At times, you may just need to find a way to get some sweet dessert in your life (like me!!) even when there is no occasion or festival that can lead you to your food magic. After all we all foodie people should have no reason for devouring best of best, favorite of favorite food at any time of the year. Because we call ourselves foodies and we deserve it.
On such a day when my cravings for something sweet, something delicious and some thing veggie (like this sweet potato kheer) have taken the lead, I had no choice left than to turn towards a veggie-based-payasa. I already had a fresh stock of vegetables stored in the fridge and it is this bottle gourd, a best body coolant and summer friendly veggie which transformed in to an awesome dessert=> bottle gourd payasam.
Luscious, soft bottle gourd cubes cooked in jaggery syrup plus coconut milk with lots of dry fruits topping, bottle gourd payasam cannot be better explained than the word ‘YUMM’ and only ‘YUMM’. More importantly the dessert tasted even better as left over the next day. The inclusion of rava or sooji in to the payasam has turned it thick, perfect spooning consistency which I always prefer. Oh..I want a bowlful of payasa right now..
Bottle Gourd Payasa Recipe
Ingredients
- Bottle gourd - half piece or 2 cups chopped pieces
- Jaggery- 3/4 cup
- Coconut- half piece or 1 cup grated
- Medium rava / sooji- 3 tsp
- Dry fruits Cashew + raisins+ almond- handful
- Ghee- 2 tsp
- Cardamom- 3 to 4
Instructions
Preparation
- Peel off the bottle gourd, scoop out the seeds and chop it in to small cubes.
- Take fresh coconut along with 1/2 cup of water and cardamom in a mixer jar and grind it to fine paste. Strain this paste using a fine strainer and squeeze the coconut mixture so that milk is strained completely.It gives you 3/4 cup to 1 cup of thick coconut milk.
- Again put back the squeezed coconut in to mixer jar with a cup of water and grind again for few minutes. Strain it back using same strainer that gives you a cup of thin coconut milk(second extract). Keep both extracts separate.
Method
- Take the bottle gourd cubes in a cooking pan and add enough water up to the level of vegetable and cook in medium flame. When water starts boiling, simmer it and continue cooking till the pieces become soft.
- Next heat a separate vessel adding jaggery and 1/2 of water, let the jaggery dissolve and become little thick. (No need of any consistency check.) Once done transfer the jaggery syrup to the cooked bottle gourd cubes and continue cooking for a while.(You can strain the syrup if it has any impurities)

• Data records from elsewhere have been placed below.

Computed values

Y6GeSb3Se2 in C2/m, No. 12 by r2SCAN+rVV10 -> ε_1 at 633 nm 7.8, imaginary part of the relative permittivity at 633 nm 11
K2NaNpCl6 in P21/c by HSE -> computed smallest direct gap 3.82 eV
ruthenium monosulfide (RuS) in P4/nmm, No. 129 by r2SCAN+rVV10 -> average net Bader charge per Ru atom 0.42 e, average net Bader charge per S atom -0.42 e
CuVS2 in P63/mmc, No. 194 by r²SCAN -> m* of holes parallel to the (001) plane 1.7 m₀, effective mass of holes in the c direction 4.9 m₀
Experiment gives GeO2 (phase not stated) a density of 4.228 g/cm³ (298 K). orthorhombic germanium oxide (Ima2) was studied in DFT-PBEsol, where its crystal density equals 3.017 g/cm3.

tetragonal Ti2PbSrO6 (P4mm) was studied in DFT-PBE, where its theoretical Eg (direct) equals 2.142 eV.

rhombohedral In2B3Sb5 (R3m) was studied in DFT-PBEsol, where its density of states N(E) averaged over approximately EF ± 0.2 eV equals 0.445 states/eV per atom.

hexagonal Ga3NO3 (P6_3/m) (+1% biaxial strain in the (0001) plane) was studied in DFT-PBEsol, where its out-of-plane strain ε⊥ for the (0001) orientation equals -0.651 %.

trigonal MoWSe2Te2 (P3m1) (+2.25% biaxial strain in the (0001) plane, other dimensions held) was studied in r2SCAN+rVV10 (remark: without LO-TO splitting), where its maximum zone-center phonon frequency (no LO-TO splitting) equals 332 cm-1.

orthorhombic NbTa5N6 (Pmm2) was studied in DFT-PBEsol, where its volume equals 10.6 Å3/atom.

monoclinic Ga2Ni2SrO7 (C2/c) was studied in PBE+U, where its volume equals 14.5 Å3/atom.

Ge2SiC (Cm) (+4.5% uniaxial strain along [001], other dimensions held) was studied in GFN1-xTB (tight binding), where its density of states N(E) averaged over approximately EF ± 0.2 eV equals 0.073 states/eV per atom, its strain energy Es equals 19.76 meV/atom and its uniaxial tensile stress (negative in compression) equals 7.653 GPa.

- Next include second extract coconut milk and subsequently medium rava to the payasa. Combine everything well. Finally add first extract coconut milk and as it starts boiling switch off flame.
- Heat a seasoning pan with ghee and dry fruit pieces. As the dry fruits get roasted transfer them to the payasa.
- Very healthy and yummy bottle gourd payasa is ready. Serve hot as dessert and enjoy.
Notes
- Tender bottle gourd is recommended to make this payasa.
- Fresh coconut always yields thick and good quality milk which will in turn enrich the taste of payasa.
- Before adding jaggery syrup to the payasa, make sure the bottle gourd pieces have well cooked.
- Medium rava is used to make the payasa thick. While adding it to the payasa, ensure it doesn't form any lumps.